Apparently the file is supposed to be deleted by hhvm, it might not cleanup when it crashes though.

The hardcoded settings are:

hphp/runtime/base/runtime-option.h: F(bool, PerfPidMap, true)
hphp/runtime/base/runtime-option.h: F(bool, KeepPerfPidMap, false)

That should get rid of the file as per hphp/runtime/vm/debug/debug.cpp:

if (!RuntimeOption::EvalKeepPerfPidMap) {
  unlink(m_perfMapName);
}

Maybe we can just disable the debugger entirely.

We can't disable perf maps because they're required for stack trace translation, so we just need to GC then.

(In reply to Max Semenik from comment #3)

We can't disable perf maps because they're required for stack trace
translation, so we just need to GC then.

I don't think it is acceptable to have up to 5MB generated every time we throw an exception.

hphp/runtime/base/runtime-option.h: F(bool, PerfPidMap, true)

Suggests that it can be disabled entirely though that is hardcoded.

Sure, but it's either that or stacktraces.

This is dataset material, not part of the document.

"HISS": 1.2, "HSE06, relaxed": 0.9}}, "log10 of D at the edge, in cm²/s, at 100 °C": {"cells": 8, "mean": {"r²SCAN": -19.1, "HSE06": -19.9, "DD-PBE0": -25.0, "HISS": -24.6, "HSE06, relaxed": -19.9}, "standard_deviation": {"r²SCAN": 1.8, "HSE06": 1.8, "DD-PBE0": 3.2, "HISS": 3.8, "HSE06, relaxed": 1.7}}, "log10 of D at the edge, in cm²/s, at 200 °C": {"cells": 8, "mean": {"r²SCAN": -15.4, "HSE06": -16.0, "DD-PBE0": -19.8, "HISS": -19.6, "HSE06, relaxed": -15.9}, "standard_deviation": {"r²SCAN": 1.4, "HSE06": 1.4, "DD-PBE0": 2.5, "HISS": 2.9, "HSE06, relaxed": 1.3}}, "log10 of D at the edge, in cm²/s, at 300 °C": {"cells": 8, "mean": {"r²SCAN": -12.9, "HSE06": -13.4, "DD-PBE0": -16.5, "HISS": -16.4, "HSE06, relaxed": -13.4}, "standard_deviation": {"r²SCAN": 1.2, "HSE06": 1.1, "DD-PBE0": 2.1, "HISS": 2.4, "HSE06, relaxed": 1.1}}, "log10 of D at the edge, in cm²/s, at 400 °C": {"cells": 8, "mean": {"r²SCAN": -11.3, "HSE06": -11.6, "DD-PBE0": -14.1, "HISS": -14.1, "HSE06, relaxed": -11.6}, "standard_deviation": {"r²SCAN": 1.0, "HSE06": 0.9, "DD-PBE0": 1.8, "HISS": 2.0, "HSE06, relaxed": 0.9}}, "r²SCAN's_energy_at_charge_+2_after_a_plain_relaxation,_over_its_cell's_mean,_by_the_metals_about_the_O_eV": {"InZn2": "-0.18, with a standard deviation of 0.31 over 10 sites", "In2Zn2": "-0.16, with a standard deviation of 0.66 over 31 sites", "InZn3": "-0.15, with a standard deviation of 0.66 over 24 sites", "InGa2Zn": "-0.11, with a standard deviation of 0.72 over 35 sites", "In2Ga2": "-0.09, with a standard deviation of 0.74 over 22 sites", "GaZn3": "-0.08, with a standard deviation of 0.91 over 19 sites", "GaZn2": "-0.07, with a standard deviation of 0.64 over 30 sites", "In2Ga": "-0.07, with a standard deviation of 0.61 over 71 sites", "In3Ga": "-0.04, with a standard deviation of 0.63 over 29 sites", "InGaZn2": "-0.04, with a standard deviation of 0.68 over 78 sites", "Ga2Zn2": "-0.02, with a standard deviation of 0.78 over 15 sites", "In2Zn": "0.01, with a standard deviation of 0.73 over 27 sites", "InGaZn": "0.02, with a standard deviation of 0.73 over 94 sites", "In3": "0.05, with a standard deviation of 0.48 over 17 sites", "Ga3": "0.05, with a standard deviation of 0.93 over 12 sites", "In2GaZn": "0.06, with a standard deviation of 0.69 over 81 sites", "Ga2Zn": "0.08, with a standard deviation of 0.83 over 54 sites", "In3Zn": "0.19, with a standard deviation of 0.60 over 36 sites", "InGa2": "0.25, with a standard deviation of 0.75 over 58 sites"}}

Pinged Ori about this bug so it can be talked about during the weekly hiphop check in.

We don't need the stacktraces for Jenkins, so just add the following to /etc/config.hdf:

Eval {

PerfPidMap=false

}

Or invoke HHVM with hhvm -vEval.PerfPidMap=false

Change 135557 had a related patch set uploaded by Hashar:
HHVM disable stacktraces

https://gerrit.wikimedia.org/r/135557

Change 135557 merged by jenkins-bot:
HHVM disable stacktraces

https://gerrit.wikimedia.org/r/135557

Thanks Ori. I have adjusted the shell wrapper to pass -vEval.PerfPidMap=false as suggested. Cleaned up /tmp on both integration-slave1001.eqiad.wmflabs and integration-slave1002.eqiad.wmflabs.

We will see what happens :)

Looks like this is back. Over 2000 files in /tmp on integration-slave1008. Oldest one is from Feb 26 04:58.

Change 195035 had a related patch set uploaded (by Hashar):
contint: disable hhvm stacktraces / map

https://gerrit.wikimedia.org/r/195035

I have poked Giuseppe and Ori by private email to attract review of the puppet patch https://gerrit.wikimedia.org/r/195035

Change 195035 abandoned by Hashar:
contint: disable hhvm stacktraces / map

Reason:
Turns out it is already set by the puppet hhvm module:

$ grep hhvm.perf_pid_map /etc/hhvm/php.ini
hhvm.perf_pid_map = false

The /tmp/perf-*.map files are still created though but remain empty.

Abandoning change, will follow up on task.

https://gerrit.wikimedia.org/r/195035

The HHVM puppet module does default the cli configuration file to disable the perf_pid_map:

integration-slave1004$ grep hhvm.perf_pid_map /etc/hhvm/php.ini
hhvm.perf_pid_map = false

The /tmp/perf-*.map files are still created though! Albeit with zero size which is an improvement.

$ hhvm --version
HipHop VM 3.3.1 (rel)
Compiler: heads/master-0-g3efe530cd55a886d88b29acc014dde14c4cff755
Repo schema: b538518f4338eecd9dc2ff13865fd306926fde1b
Extension API: 20140829
$ apt-cache policy hhvm
hhvm:
  Installed: 3.3.1+dfsg1-1+wm3.1
  Candidate: 3.3.1+dfsg1-1+wm3.1
  Version table:
 *** 3.3.1+dfsg1-1+wm3.1 0
       1001 http://apt.wikimedia.org/wikimedia/ trusty-wikimedia/main amd64 Packages
        100 /var/lib/dpkg/status
hashar claimed this task.

Wont fixing it for now. There is not much disk spaces issues any more and the issue will be definitely solved whenever we migrate the jobs to Nodepool instances.